This year on Budget day, one of Parliament's most high-profile debates, only one woman, Diane Abbott, the Labour MP for Hackney North and Stoke Newington, spoke. The same is the case in debates on 'hard issues' such as economics and war - the men do all the talking.

Women are reluctant to make contributions to headline-grabbing debates for several reasons.

First, the rebuilding of the Commons after a fire in 1834 transformed it, in effect, into one the best gentlemen's clubs in London. This was a time when Anthony Trollope believed the greatest ambition of a gentleman was to be a parliamentarian. Women were largely invisible, watching their menfolk in the House from behind a grille. Today, although they make up 10 per cent of the Commons, women are still merely honorary members.

Second, the business of the House of Commons is adversarial. Government and opposition confront each other across the chamber - and most women prefer jaw-jaw to war-war.

Behaviour in the chamber might change dramatically if the number of women MPs were to increase substantially. But I suspect that some of the women prefer the House of Commons as it is. And why not? It's seductive. It's comfortable. It's clubby. It's old.

Conservative women MPs usually arrive at the House with some business experience and take this locker- room mentality for granted. They feel comfortable with what are assumed to be 'male' issues, such as Europe and economic policy.
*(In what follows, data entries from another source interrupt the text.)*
rock-salt BiLu | LDA | energy of formation: -0.8 eV per atom
Ga3Al5Co6 (#6), Pm ordering, 58% unlike pairs | PBEsol | energy of formation: -0.4 eV per atom
Co4NbMn (#216) | PBEsol | energy of formation: -0.1 eV per atom
In5P2Bi2Sb (#5) | SG4 | energy of formation: 0.0 eV per atom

WC run on VCu3 (space group Pm-3m) finished: magnetic moment = 0.74 μ_B/atom
PBEsol run on Sn2O3 (space group R-3) finished: average electronic part of the relative permittivity = 4.741, static refractive index n(0) averaged over directions = 2.177, optical birefringence (extraordinary minus ordinary) = -0.104
r2SCAN+D3(BJ) run on MgGa2SiN4 (space group I-42m), external pressure of 9 GPa (remark: without LO-TO splitting) finished: highest-frequency Γ mode without LO–TO splitting = 857 cm^-1
PET-OMat-S (machine-learned potential) run on BeO2 (space group Pa-3) finished: volume per atom = 6.7 Å³ per atom
PET-OMat-S (machine-learned potential) run on CoPt3Si8 (space group Pm-3m) finished: formation enthalpy = -0.45 eV/atom
DSH run on Cs2PdBr4 (space group I4/mmm), on the lattice of Rb2PdBr4 finished: calculated energy band gap = 4.72 eV
PBE0 run on fluorite-type CrO2 finished: volume per atom = 8.4 Å³ per atom; vs experiment: CrO2 (P42/mnm): volume 9.50 Å³/atom (diffraction)
PBEsol run on Ni2Ir (space group P-6m2) (remark: without LO-TO splitting) finished: highest-frequency Γ mode without LO–TO splitting = 285 cm^-1
SevenNet-l3i5 (machine-learned potential) run on TiSiC2 (space group R3m), (0001) plane strained biaxially by +1% finished: strain energy = 2.455 meV/atom, ⟨σ_∥⟩ (tension positive) = 3.331 GPa
r2SCAN run on CdZn5Te6 (space group R3m) (remark: without LO-TO splitting) finished: highest-frequency Γ mode without LO–TO splitting = 198 cm^-1
PBEsol run on Al3GaO6 (space group Pc), -1% uniaxial strain along [010] finished: lowest zone-center optical phonon frequency (negative if imaginary) = 165.8 cm^-1, average electronic part of the relative permittivity = 3.728, static refractive index n(0) averaged over directions = 1.931
PET-OMAD-S (machine-learned potential) run on Lu4SnC2Sb (space group P-6m2) finished: lowest zone-center optical phonon frequency (negative if imaginary) = 38.09 cm^-1
PBEsol run on BaCdTiSe4 (space group P4/nbm), keeping the BaZnTiSe4 lattice finished: calculated energy band gap = 1.41 eV
mTASK run on Cs2Pt3Te4 (space group Fmmm) (remark: doubtful) finished: average electron effective mass = 0.88 m_e
SevenNet-0 (machine-learned potential) run on Cs2NaAsBr6 (space group Fm-3m) finished: volume per atom = 36.3 Å³ per atom
MACE-MPA-0 (machine-learned potential) run on MnGa4 (space group Im-3m), +2% biaxial strain in the (111) plane finished: largest normal-mode wavenumber at the simulation cell's Brillouin-zone center = 261.0 cm^-1, strain energy = 7.302 meV/atom, ⟨σ_∥⟩ (tension positive) = 3.193 GPa
HISS run on Nb3WCN2 (space group Imm2) finished: volume per atom = 11.5 Å³ per atom
r2SCAN run on NaGaPbO4 (space group I-4) finished: volume per atom = 16.5 Å³ per atom
PET-MAD-S 1.6 (machine-learned potential) run on Cd3Zn2STe4 (space group Cm) finished: volume per atom = 30.3 Å³ per atom
HSEsol+SOC run on Pb7Ge4Si (space group P3m1) finished: calculated energy band gap = 0.00 eV
MS0 run on Y2RhAuAl4 (space group Amm2) finished: N(E) within ~0.2 eV of E_F = 0.391 states/eV per atom
N12 run on MgCdZn2Se4 (space group R3m), keeping the MgCdZn2S4 lattice finished: calculated min. direct gap = 1.417 eV
r2SCAN+rVV10 run on AgHg2AlTe4 (space group I-42m) finished: average electron effective mass = 0.05 m_e
GW (G0W0@HSE06) run on tetradymite-type Sb2SeTe2, +2.25% shear, axes [1-100] and [0001] finished: calculated min. direct gap = 0.373 eV; vs experiment: unstrained Sb2SeTe2 (R-3m): band gap 0.34 eV (296 K, optical transmission)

So why don't women stand up in the chamber and speak on these subjects more often? Despite the fact that by the standards of most mortals, women MPs have already made it to the top, they are still modest, and quickly decide where their expertise lies. As a result, the set-piece debates are left to those with - and sometimes those without - experience and depth of knowledge.

Eschewing the debates on arms to Iraq and the ERM, women MPs save their 'quota' of speeches for more pressing and practical subjects, such as special educational needs, a debate in which six women and only 11 men spoke in the Commons last July.

Women's voices will be heard only when they are prepared to tackle the 'hard' subjects and persuade their male counterparts to take up 'soft' issues, such as child care and nursery education. But then the House of Commons wouldn't be the House of Commons, would it?